Give students an ice cube each and ask them to change it from a solid to a liquid as quickly as they can. Record different methods used and then ask students the following questions.
- What did your methods have in common?
- What other solids can be changed to liquids? What needs to happen to make this happen?
- What needs to be done to turn the liquid back into a solid?
- How could we change the liquid to a gas?
Ask students to consider what processes need to occur to change something from a liquid to a solid to a gas, and back again.
Introduce students to the words ‘melt’, ‘freeze’, ‘evaporate’ and ‘condense’. Can they use these words correctly?
Organise students into cooperative learning teams and provide each team with a copy of the worksheet States of matter (Word 441 KB), a sheet of A3 paper, glue and scissors and the time necessary to complete the worksheet.
When students have completed the task meet together as a class to share the diagrams they have constructed.
Teacher note: The investigation procedure for the following activity can be found in Background information (PDF, 494 KB).
- Explain to the students that they are going to conduct an investigation on how substances change when heated and cooled.
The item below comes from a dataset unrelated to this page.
O interstitial in amorphous In-Zn-O (In:Zn = 1:5), site geometry at q = 0: peroxide, O(1)–Zn 2.05 Å, O(1)–In 2.39 Å, O(2)–Zn 2.03, 2.22 Å; HSE06 (relaxed in HSE06) (remark: a learned potential made the glass; not checked against measurements, and a related check on crystals missed; one site in one model); effective electron–electron correlation energy U -1.06 eV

- Organise students into cooperative learning teams and provide each student with a copy of the Investigation planner (Word, 392 KB).
- Introduce students to the liquids that will be used and the equipment that is available. Ask them to read the investigation question – How do substances change when heated and cooled? – and discuss what they think the question means. Ask students to suggest how they might go about setting up an investigation to answer the question.
- Ask the students to consider and discuss the following questions.
- How can you ensure that the investigation is fair?
- What variables will need to be controlled?
- What variable is being changed?
- What will be measured and collected?
- How can the data collected by the class be compared fairly?
- How can you keep yourself and others safe during this investigation?
- As a class, develop a procedure to investigate the question. Record the procedure in the appropriate space on the planner (or develop a class copy and provide one for each student). Provide time for students to complete questions 3, 4 and 5 of the investigation planner.
- Set up a class recording system so that students can add their data to the class data set.
- Provide time for the students to complete the investigation, recording the data as they go.
Once students have collected and recorded the necessary data and observations from the investigation, meet together as a class to discuss how this data can best be represented. Ask the students if the information can be graphed and what type of graph would be best.
Ask students to look at the data they collected and respond to the following questions.
- Can any conclusions be drawn?
- Was there anything that surprised you?
- How does the data relate to your earlier predictions?
- Is there anything that could be done to improve the data collection?
Provide time for the students to complete questions 6, 7 and 8 of the investigation planner.